Their associate across the street (who used to live over here and was somehow able to get a new lease over there despite the landlord knowing who she was) is also still operating, and just rented a second apartment to spread out her crew. Traffic over there is even worse. Tenants have moved out as soon as three days after moving in. I'm told they are putting together a petition to give the landlord: either she goes or they all go.

It's no wonder the landlord can't get folks to move in. I even watched one day as someone in a red sports car pulled up and stole all the "Now renting" sign frames from the front yards. He was gone before I could get his license number. It seems emblematic of our block.

So, enough digression. When we learned about the new house on the corner, it was good news. If it spurs our landlord to either sell or fix up, that's good. And just yesterday they laid out the wood frame for the concrete slab foundation. Soon come, as they say. It's well back from the corner itself which should be attractive. Nice view from up there, too.

Down on the corner of Belvedere and Monroe, the new strip mall is finally finishing up. They promised to be open by October, but it was March before the first business opened. Now, they have five businesses (Baskin-Robbins, Cingular, Bensinger's Cleaning, High Point Coffee, BA Framer and Pei Wei) in various stages of opening.

It's a nice looking mall, I have to admit. Loeb Properties spent more than the minimum, putting in brick finish, finial-like knobs on the columns, terracotta medallions, and more. Not sure how I feel about an ice-cream store at the end of the street, though....

It's also interesting that several of the businesses are simply relocating from another spot on Union. (BA Framers from the Kimbrough Tower and Bensinger's from the small mall at Union and McLean.) Is the new mall's prestige worth the increased rent? Location and access don't seem to be that much better at all.

Does anyone know about Pei Wei? It says "Asian diner" on the sign, which to me screams overpriced, but the thought of another cheap Asian eatery next door (along with Dragon China buffet, of course, and Pho Hoa Binh) has me salivating. Still, it's in a brand new, upscale strip mall (harhar) which I doubt means "affordable." Hope survives....

The Wendy's on Union, after months of inactivity following the kitchen fire, is rebuilding and looks only a few weeks from re-opening. It's the same frame, but with a new double-window drivethrough, a moved side door and a new paint job. I can't wait for it to come back, but only if they replace the sullen and indifferent staff there.

The huge rug store next door to Wendy's is going out of business.
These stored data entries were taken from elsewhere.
Approximate values from a learned model for real and hypothetical materials.

Calculations on amorphous Al2O3–Y2O3–SiO2 (36.2 mol% Al2O3, 36.2 mol% Y2O3, 27.6 mol% SiO2) with ML-r2SCAN (remark: a learned potential made the glass) yield an energy of formation of -3.40 eV atom⁻¹.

Os(0001) in contact with ZnO(10−10) by ML-r2SCAN+rVV10 with HSE06 band edges → electron injection barrier 0.3 eV
Mo(110) in contact with YTaO4(010) by ML-r2SCAN+rVV10 with HSE06 band edges → electron injection barrier 1.1 eV
Al(001) on LiYF4(101) (scheelite structure) by ML-r2SCAN+rVV10 with HSE06 band edges → electron injection barrier 3.4 eV
Au(001) in contact with BaO-terminated BaTiO3(001) by ML-r2SCAN+rVV10 with HSE06 band edges → electron injection barrier 2.5 eV
Ca(001) in contact with MgAl2O4(001) by ML-r2SCAN+rVV10 with HSE06 band edges → electron injection barrier 1.6 eV
Ti(0001) on ZrO2(101) (tetragonal zirconia structure) by ML-r2SCAN+rVV10 with HSE06 band edges → electron injection barrier 1.1 eV
Ga(010) on KBr(110) (rock salt structure) by ML-r2SCAN+rVV10 with HSE06 band edges → electron injection barrier 2.4 eV
Pt(001) in contact with SrF2(110) by ML-r2SCAN+rVV10 with HSE06 band edges → electron injection barrier 5.0 eV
Compound  Space group  System  Functional  Lattice component of thermal diffusivity [mm²/s]
Y4Ti7Cu4RuO26  Pmm2, orthorhombic  evaluated at temperature T = 300 K  ML-r2SCAN  1.00
PtSi2O6  Cmcm, orthorhombic  evaluated at temperature T = 300 K  ML-r2SCAN  15.2
Zn2Ti3O8  C2/m  at 300 K  ML-r2SCAN+U  1.43
Mg2CN3  P-1  at 300 K  ML-r2SCAN  5.3
Cs3VO(SeO3)(O2)2  Cm, monoclinic  evaluated at temperature T = 300 K  ML-r2SCAN  0.368
SiTeO4  Cmcm, orthorhombic  evaluated at temperature T = 300 K  ML-r2SCAN+U  3.14
Na3AlP2  Ibam, orthorhombic  evaluated at temperature T = 300 K  ML-r2SCAN+rVV10  0.90
ScWMoO6  P-31c, trigonal  evaluated at temperature T = 300 K  ML-r2SCAN+U  4.0
GeOF2  C2221, orthorhombic  evaluated at temperature T = 300 K  ML-r2SCAN+rVV10  0.77
C5H5BBrNO2  P21/c, monoclinic  evaluated at temperature T = 300 K  ML-r2SCAN+rVV10  0.92
NbV3Ni2Ge2O12  C2, monoclinic  evaluated at temperature T = 300 K  ML-r2SCAN+U  3.17
RhSbSe4  C2/m  at 300 K  ML-r2SCAN+rVV10  9.3
InSbS4  P2/m, monoclinic  evaluated at temperature T = 300 K  ML-r2SCAN+rVV10  4.8
Al5As3S3  Pmm2, orthorhombic  evaluated at temperature T = 300 K  ML-r2SCAN  14.1
Ge2BeTeO8  Cmmm, orthorhombic  evaluated at temperature T = 300 K  ML-r2SCAN+U  11.5
Mg2Pt3Se8  P63mc, hexagonal  evaluated at temperature T = 300 K  ML-r2SCAN+U  4.6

a-Mg0.81Zr0.19O0.738N0.301 | ML-r2SCAN+rVV10 (remark: a learned potential made the glass) | mean coordination of the cations: 4.71
glassy Si29.5La2.7P1.3O66.4 | ML-r2SCAN+rVV10 (remark: a learned potential made the glass) | mean coordination of the cations: 4.15
a-(Al2O3)0.284(HfO2)0.312(Lu2O3)0.135(TiO2)0.27 | ML-r2SCAN+rVV10 (remark: a learned potential made the glass) | mean coordination of the cations: 5.50
a-(Ta2O5)0.279(TiO2)0.558(Y2O3)0.082(SnO2)0.082 | ML-r2SCAN+rVV10 (remark: a learned potential made the glass) | mean coordination of the cations: 5.83
amorphous Ta82Ga18 oxide | ML-r2SCAN+rVV10 (remark: a learned potential made the glass) | mean coordination of the cations: 5.40
glassy Zr26.7La8O65.3 | ML-r2SCAN+rVV10 (remark: a learned potential made the glass) | mean coordination of the cations: 6.62
a-(ZrO2)0.737(ZnO)0.147(Nb2O5)0.053(TeO2)0.063 | ML-r2SCAN+rVV10 (remark: a learned potential made the glass) | mean coordination of the cations: 6.07
amorphous Al86Si14 oxynitride with 29% N | ML-r2SCAN+rVV10 (remark: a learned potential made the glass) | mean coordination of the cations: 4.32
amorphous Ti64Ta30Mn6 oxide | ML-r2SCAN+rVV10 (remark: a learned potential made the glass) | mean coordination of the cations: 5.57
a-(Ta2O5)0.42(Bi2O3)0.37(Al2O3)0.11(Nb2O5)0.1 | ML-r2SCAN+rVV10 (remark: a learned potential made the glass) | mean coordination of the cations: 5.54
a-Mg0.53Y0.47O0.766N0.313 | ML-r2SCAN+rVV10 (remark: a learned potential made the glass) | mean coordination of the cations: 4.98
a-(In2O3)0.361(SnO2)0.327(ZnO)0.231(SiO2)0.082 | ML-r2SCAN+rVV10 (remark: a learned potential made the glass) | mean coordination of the cations: 5.39
amorphous Zr42Ti37Zn21 oxide | ML-r2SCAN+rVV10 (remark: a learned potential made the glass) | mean coordination of the cations: 5.81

What's going to happen to all that retail space in that rundown building is anyone's guess.

So there you go! Drug traffic is still an ongoing problem, though it's slightly better than before. New residential building might spark more rehabbing. New economic development all around.

Such is life on my block of Monroe in Midtown.

SATURDAY NIGHT UPDATE: Thanks to Jeremy in comments for pointing me to Pei Wei's corporate website, where you can also view a generic menu for the chain. Looks yummy, if not very cheap.